Sugar and Spice

I started reading the L.A. Candy series right after The Hills ended its six-season run several years ago, and I’m pretty sure I have to stop. The author, Lauren Conrad, although classy and beautiful, is not the strongest of young adult novel writers.

Main character Jane Roberts is basically Lauren — she was “discovered” at L.A. nightclub Les Deux (where she and her Hills pals filmed, like, all the time) by a “PopTV” (read: MTV) executive who wanted to turn her seemingly ordinary life into a fabulous new reality TV show. The first two books in the series, L.A. Candy and Sweet Little Lies, are all about Jane’s world turning upside down due to PopTV filming her “life” and adding a whole lot of drama in the form of new “friends” and “love interests”. In this third and final book in the series, she realizes her reality show isn’t real at all — gasp! — and rebels, once and for all. (Which is what I bet Lauren wishes she did after two seasons.)

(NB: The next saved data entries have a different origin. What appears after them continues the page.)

Relaxed structures from a DFT study of these cases:
- the reaction O-H* + Hf(NMe2)4 → O-Hf(NMe2)3* + HNMe2 (Hf(NMe2)4 = tetrakis(dimethylamido)hafnium) at a full inhibitor layer of acetic acid (bound by AcOH + OH* → C2H3O2* + H2O; 3.4 per nm²), less one molecule per cell, on amorphous SiO2 with 4.1 OH per nm²
- tetrakis(dimethylamido)hafnium adsorbed on a full inhibitor layer of acetic acid (bound by AcOH + OH* → C2H3O2* + H2O; 3.4 per nm²), less one molecule per cell, on amorphous SiO2 with 4.1 OH per nm²
- the reaction [C2H3O2]* + Hf(NMe2)4 → NMe2* + [C2H3O2]Hf(NMe2)3 (Hf(NMe2)4 = tetrakis(dimethylamido)hafnium) at a full inhibitor layer of acetic acid (bound by AcOH + OH* → C2H3O2* + H2O; 3.4 per nm²), less one molecule per cell, on amorphous SiO2 with 4.1 OH per nm²
- tetrakis(dimethylamido)hafnium adsorbed on a full inhibitor layer of acetic acid (bound by AcOH + OH* → C2H3O2* + H2O; 3.4 per nm²) on amorphous SiO2 with 4.1 OH per nm²
- the reaction [C2H3O2]* + Hf(NMe2)4 → NMe2* + [C2H3O2]Hf(NMe2)3 (Hf(NMe2)4 = tetrakis(dimethylamido)hafnium) at a full inhibitor layer of acetic acid (bound by AcOH + OH* → C2H3O2* + H2O; 3.4 per nm²) on amorphous SiO2 with 4.1 OH per nm²
- the reaction O-H* + Hf(NMe2)4 → O-Hf(NMe2)3* + HNMe2 (Hf(NMe2)4 = tetrakis(dimethylamido)hafnium) at a full inhibitor layer of acetic acid (bound by AcOH + OH* → C2H3O2* + H2O; 3.4 per nm²) on amorphous SiO2 with 4.1 OH per nm²

They can include metastable forms and reference structures, such as a clean host or a free molecule. Learned potentials proposed many of the starting structures, and made any amorphous part.

A slab (C10H22O65Si29), relaxed in r2SCAN+rVV10 with the first 34 atoms held:
126
Lattice="12.0481 0 0 -0.1842 12.0409 0 0 0 27.5" pbc="T T F"
H 6.495 8.504 6
H 1.397 2.37 6.221
H 5.891 4.253 6.189
H 11.44 11.547 6.235
O 0.269 11.591 6.618
O 0.771 2.226 6.933
O 8.161 3.645 7.092
H 10.633 4.226 7.212
Si 6.606 3.958 7.436
Si 6.571 8.685 7.449
Si 0.771 0.764 7.654
O 7.192 10.182 7.743
H 2.94 4.14 7.884
Si 9.444 3.98 8.027
O 5.941 2.668 8.148
O 7.549 7.546 8.092
O 5.076 8.57 8.086
O 2.237 0.405 8.21
O 6.488 5.182 8.481
O 9.145 0.083 8.704
O 11.695 0.874 8.784
O 9.067 5.368 8.81
O 3.884 10.753 8.875
O 9.703 2.679 8.951
Si 7.654 6.183 8.968
Si 7.948 10.878 9
Si 3.326 0.06 9.347
Si 10.2 1.178 9.301
Si 4.285 9.267 9.312
O 8.806 9.659 9.647
O 2.968 8.441 9.835
O 6.863 11.426 10.101
O 5.329 9.28 10.562
O 2.308 11.819 10.685
Si 3.002 4.298 9.331
O 2.993 5.894 9.462
O 4.472 1.165 9.66
Si 5.355 2.521 9.661
O 4.373 3.749 9.985
O 1.795 3.599 10.161
O 7.304 6.45 10.52
Si 2.851 7.023 10.577
O 6.53 2.642 10.786
O 10.324 1.091 10.908
Si 9.209 9.473 11.211
O 1.417 6.799 11.304
O 10.696 9.993 11.482
O 11.736 3.255 11.573
O 4.143 7.024 11.57

O 3.49 13.744 -3.437
O -1.62 13.762 -3.404
O 8.578 13.77 -3.415
O 10.396 1.229 -2.699
O 0.194 6.416 -2.712
O 10.379 6.417 -2.704
O 5.285 6.493 -2.73
O 0.175 11.577 -2.678
O 5.282 11.595 -2.712
O 10.407 11.583 -2.716
O 5.285 16.735 -2.714
O 5.085 1.122 -2.555
O 5.822 -1.295 -2.498
O 0.659 3.917 -2.495
O 10.889 3.92 -2.512
O 0.679 9.079 -2.493
O 5.776 9.108 -2.497
O 10.888 9.076 -2.484
O 0.672 14.242 -2.482
O 5.773 14.241 -2.495
O 5.628 4.055 -2.423
O 12.696 1.729 -1.791
O 2.435 1.762 -1.764
O 2.486 6.898 -1.78
O 7.573 6.926 -1.783
O 12.686 6.88 -1.788
O 2.47 12.085 -1.757
O 7.586 12.061 -1.799
O 2.487 17.235 -1.783
Hf 4.268 2.773 -1.556
Hf 9.192 2.756 -1.567
O 7.55 1.746 -1.549
Hf -0.884 2.774 -1.526
Hf -0.886 7.956 -1.521
Hf 4.218 7.963 -1.528
Hf 9.303 7.971 -1.507
Hf -0.89 13.13 -1.507
Hf 4.212 13.12 -1.522
Hf 1.335 0.218 -1.082
Hf 1.338 5.364 -1.073
Hf 6.407 5.384 -1.096
Hf 11.504 5.353 -1.088
Hf 1.318 10.545 -1.078
Hf 6.442 10.546 -1.077
Hf 1.328 15.709 -1.09
O 8.167 4.375 -0.852
O 3.039 4.301 -0.796
O 13.251 4.304 -0.823
O 3.051 9.491 -0.826
O 8.159 9.495 -0.814
O 3.053 14.652 -0.829
O 4.853 6.502 -0.111
O 9.961 6.497 -0.107
O 4.853 11.657 -0.113
O 0.265 3.812 0.106
O 5.359 3.838 0.137
O 10.437 3.833 0.105
O 0.254 8.996 0.096
O 5.348 8.997 0.105
O 10.45 8.986 0.106
O 0.248 14.167 0.118
O 5.329 14.156 0.11
O 0.243 19.316 0.103
O 2.051 6.018 0.822
O 7.154 6.018 0.834
O 12.253 5.99 0.809
O 2.048 11.171 0.822
O 7.147 11.177 0.82
O 2.055 16.34 0.805
Hf 3.782 4.943 1.07
Hf 8.879 4.952 1.068
Hf 3.78 10.113 1.075
Hf 8.925 10.167 1.131
Hf 3.78 15.28 1.082
Hf 6.011 7.543 1.519
Hf 11.102 7.529 1.516
Hf 5.994 12.693 1.528
O 2.62 8.592 1.777
O 7.73 8.618 1.794
O 2.616 13.753 1.776
O 4.438 6.418 2.487
O 4.409 11.568 2.486
O 4.918 9.081 2.706
Hf 3.354 7.956 3.673

Hf 8.68 10.305 4.109
Hf 10.871 3.359 4.167
Hf 6.329 5.691 4.185
O 1.949 0.792 4.41
O 8.867 3.045 4.507
O 4.332 5.393 4.477
O 6.666 10.038 4.456
O 11.239 7.559 4.562
O 5.878 1.316 5.036
O 1.326 3.636 5.109
O 8.236 5.929 5.123
O 10.564 10.553 5.053
O 3.663 8.248 5.164
O 11.163 1.471 5.345
O 4.383 10.728 5.348
O 6.614 3.78 5.393
O 2.075 6.078 5.418
O 8.962 8.387 5.375
O 3.609 2.042 5.912
O 1.377 8.966 5.929
O 8.295 11.289 5.94
O 10.513 4.378 5.971
O 5.97 6.579 6.064
Hf 1.605 1.733 6.3
Hf 6.292 10.953 6.307
Hf 8.492 4.049 6.363
Hf 3.94 6.348 6.391
Hf 10.864 8.613 6.353
Hf 9.922 0.411 6.726
Hf 5.334 2.743 6.729
Hf 0.793 5.055 6.806
Hf 7.718 7.337 6.802
Hf 3.125 9.646 6.756
O 2.155 11.439 7.039
O 8.978 2.227 7.127
O 4.381 4.526 7.145
O 6.723 9.108 7.091
O 11.334 6.848 7.234
O 10.9 10.265 7.648
O 6.228 1.039 7.656
O 1.675 3.34 7.725
O 8.597 5.64 7.778
O 4.024 7.943 7.77
O 4.798 10.509 7.931
O 0.119 1.282 7.957
O 7.031 3.618 8.004
O 9.368 8.182 8.028
O 2.464 5.905 8.051
O 8.853 0.08 8.53
O 4.3 2.424 8.548
O 2.036 9.293 8.518
O 11.183 4.7 8.636
O 6.69 7.023 8.692
Hf 7.928 1.868 8.92
Hf 1.119 11.112 8.892
Hf 3.343 4.199 8.998
Hf 5.683 8.794 8.952
Hf 10.25 6.506 9.082
Hf 4.723 0.588 9.296
Hf 0.19 2.885 9.399
Hf 9.407 9.819 9.364
Hf 7.119 5.194 9.461
Hf 2.52 7.543 9.475
O 2.73 0.25 9.671
O 7.412 9.537 9.704
O 9.66 2.443 9.854
O 5.113 4.87 9.873
O 0.552 7.091 9.92
O 6.612 0.831 10.25
O 11.295 10.117 10.201
O 2.061 3.158 10.329
O 8.991 5.374 10.412
O 4.456 7.72 10.397
O 7.356 3.281 10.549
O 5.155 10.217 10.508
O 0.495 0.985 10.556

The thing is, the whole time I was reading each book I was thinking, “Oh so that’s Heidi, right? And that’s Audrina because that’s exactly what she did in that one episode that one time? Whoa that’s def Ste-phen because he is so much like him”. But every character in the book was essentially a mish-mosh of multiple “real” people, and that made me mad because I wanted the dirt on what really went down behind the scenes of this “reality” show. Kristin Cavallari has since come out and said much of The Hills was completely scripted and made up by the MTV producers, which is what I think Lauren was hinting at in her own subtle way by writing these books. (I am, however, quite proud of myself for picking up on how they filmed and re-filmed scenes via outfit and hair changes long before reading about it in these books.)

LC also wrote a spin-off series focusing on one of the other characters, whom I think is a Heidi-Audrina hybrid, but I will not read it. I was planning to, but immediately after finishing this one I took it off my Goodreads to-read list because I must move on from this type of book. (That doesn’t mean I won’t re-watch any and every episode of The Hills whenever they’re on, though!)